Big Mileage – Part Two

So, yesterday’s drive to Brighton and back went fine. There were a couple of ropy sections of the M25, as usual, but other than that it went well.

It took me three hours dead to get down there, and then another half hour just to find somewhere to park. How is it that the manufacturers of sat-navs still can’t add the facility to find the nearest car-park to your destination?

Still, the interview went OK – should find out today, all things being well.

And today I’ve got a meeting at home with a new website client, and then back on the road, down to London and the O2 to see Nine Inch Nails and Jane’s Addiction there, which I’m really looking forward to.


Big Drive

Today’s another day with a big drive involved – this time it’s for a contract down in Brighton, of all places.

So it means a trip of roughly 160 miles each way on this occasion – all told, it’ll be about seven hours driving, and that’s assuming that traffic doesn’t turn to shit at some point in that drive. Which, in the case of the M25 is quite an assumption, needless to say.
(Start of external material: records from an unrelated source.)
r²SCAN predicts that CuRbTeSe₃ (space group P2₁2₁2₁, no. 19) has a theoretical energy band gap of 0.81 eV.

HSE gives MoBO3 (space group R-3c) a formation enthalpy of -2.10 eV per atom.

r2SCAN+rVV10 gives antifluorite magnesium stannide (space group Fm3̄m, no. 225) a formation enthalpy of -0.26 eV per atom. Measurements on it find a formation enthalpy of -76.57 kJ/mol (antifluorite, 300 K).

r²SCAN gives Zr3GeO8 (space group I-42m) a ρ of 5.97 g cm⁻³, an E_hull (compound itself excluded from the hull) of 2 meV/atom and a cohesive energy of the solid of 6.91 eV per atom.

HSEsol gives KCu2ScB2S6 (space group P-3) a theoretical smallest valence-to-conduction band separation at the same k-point of 2.64 eV, a ρ of 2.73 g cm⁻³ and an E_hull (compound itself excluded from the hull) of 63 meV/atom.

r²SCAN gives SnSiO4 (space group Cmcm) an ε∞ (r2SCAN) of 3.26.

rev-vdW-DF2 gives Ba₈Bi₃C₆H₆Te₃I₄F₁₅ (space group P3, no. 143) a volume of 20.9 Å3/atom.

r2SCAN+rVV10 gives SiS2 (space group P-4m2) a volume of 21.1 Å3/atom. Measurements on SiS2 (I-42d) find a volume of 21.34 Å³/atom (diffraction).

r²SCAN gives Sn₂CuCa₆N (111) (space group Fm3̄m, no. 225) a surface energy per unit area of 0.67 J m-2.

r²SCAN predicts that the (010) surface of ZnInON (space group Pca21) has a surface energy per unit area of 0.90 J m-2.

Meep, on r2SCAN+U with the gap of HSE06 predicts that WVAlO₆ (space group P4₂nm, no. 102) has a wire-grid extinction ratio (ER) at λ = 193 nm of 28.3 dB and a wire-grid polarizer transmittance at 193 nm of 28 %.

Boltzmann equation in the hybrid HSE06 predicts that Ni₃MgO₄ (space group Pm3̄m, no. 221) (temperature: 300) (remark: without scattering by spins) has a κph anisotropy ratio (max/min, 300 K, HSE06-BTE) of 1.00.

r2SCAN+rVV10, from the optical spectrum gives Ca2InSb13 (space group Fm-3m) a Drude plasma frequency of 4.69 eV.

r²SCAN gives Y₃S₄ (space group I4/mmm, no. 139) a net transport spin polarization along the majority-spin direction of 0.00 %, a minimum directional plasma frequency of 3.01 eV, a largest plasma energy ħω_p along any direction of 4.04 eV, a resistivity scaling figure of merit ρ0 × λ of 26.8 10⁻¹⁶ Ω m², a (ρλ)_min (best transport axis) of 24.0 10⁻¹⁶ Ω m² and a resistivity × electron MFP, worst axis of 35.2 10⁻¹⁶ Ω m².

r²SCAN predicts that ScHf7B8C4 (space group R3m) has a modulus of elasticity in shear of 218 GPa and an E-modulus of 501 GPa.

r²SCAN gives Ga₂Ti₅C₃ (space group R3̄m, no. 166) a formation enthalpy of -0.90 eV per atom.

r2SCAN+rVV10 predicts that CdRu₄Ta₂Ge (space group I4₁/amd, no. 141) has a formation enthalpy of -0.39 eV per atom.

r2SCAN+rVV10 predicts that HfBa₂S₄ (space group I4/mmm, no. 139) has a net magnetization of 0.00 μB per atom.

r²SCAN gives LiSrAlSb2 (space group P2/m) a formation enthalpy of -0.81 eV per atom.

r²SCAN predicts that TaLuP₂ (101̄4) (space group P6₃/mmc, no. 194) has a surface energy per unit area of 1.50 J m-2.

GGA-PBEsol predicts that Sc₄SiSe₃ (space group I4/mmm, no. 139) has a ρ of 4.69 g cm⁻³, an E_hull (compound itself excluded from the hull) of 16 meV/atom and a D(EF) of 0.41 per eV per atom.

r²SCAN gives Rb₅Ge₂H₄ (space group P1̄, no. 2) a theoretical energy band gap of 0.00 eV.

HSE gives CsSbAs (space group Fmmm, no. 69) a theoretical smallest valence-to-conduction band separation at the same k-point of 1.73 eV and a theoretical band gap including spin-orbit coupling of 1.40 eV.

r²SCAN gives MgCaBaTe₃ (space group R3m, no. 160) a formation enthalpy of -1.59 eV per atom.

If I get the job, it’s a bit of an easier drive, because I’ll be going down on the Monday and coming back on the Friday, rather than doing the entire thrash in one day.

All the same, it means there won’t be any other updates here today. Them’s the breaks.


Road Widening

Oh Good, just to make life even more fun, the M25 is going to be buggered until at least 2012. Not only will it be getting widened between Junctions 16 (the M40) and 23 (The A1M), but there’s also going to be similar work going on round the other side, from the M11 to the Dartford River Crossing.

I know, it’s hardly a shock to the system to know that there’s going to be even more congestion on the M25, but widening it by only one carriageway isn’t going to do a damn thing – well, not until Peak Oil kicks in, anyway. By the time the work is completed, I’ll pretty much guarantee you that it’ll go straight to being solid traffic jams again – just on four lanes instead of three.

What I don’t understand is why the planners for these projects (or the people at the start, when the M25 was originally being created) don’t just say “Oh fuck it, let’s actually think ahead for once, and make it six lanes in each direction, to cater for future demand.” Do the whole job at once, no need for further sodding about.

I’m sure there’s a good reason (rather than just that the planners are fuckwits) but it’s beyond me right now.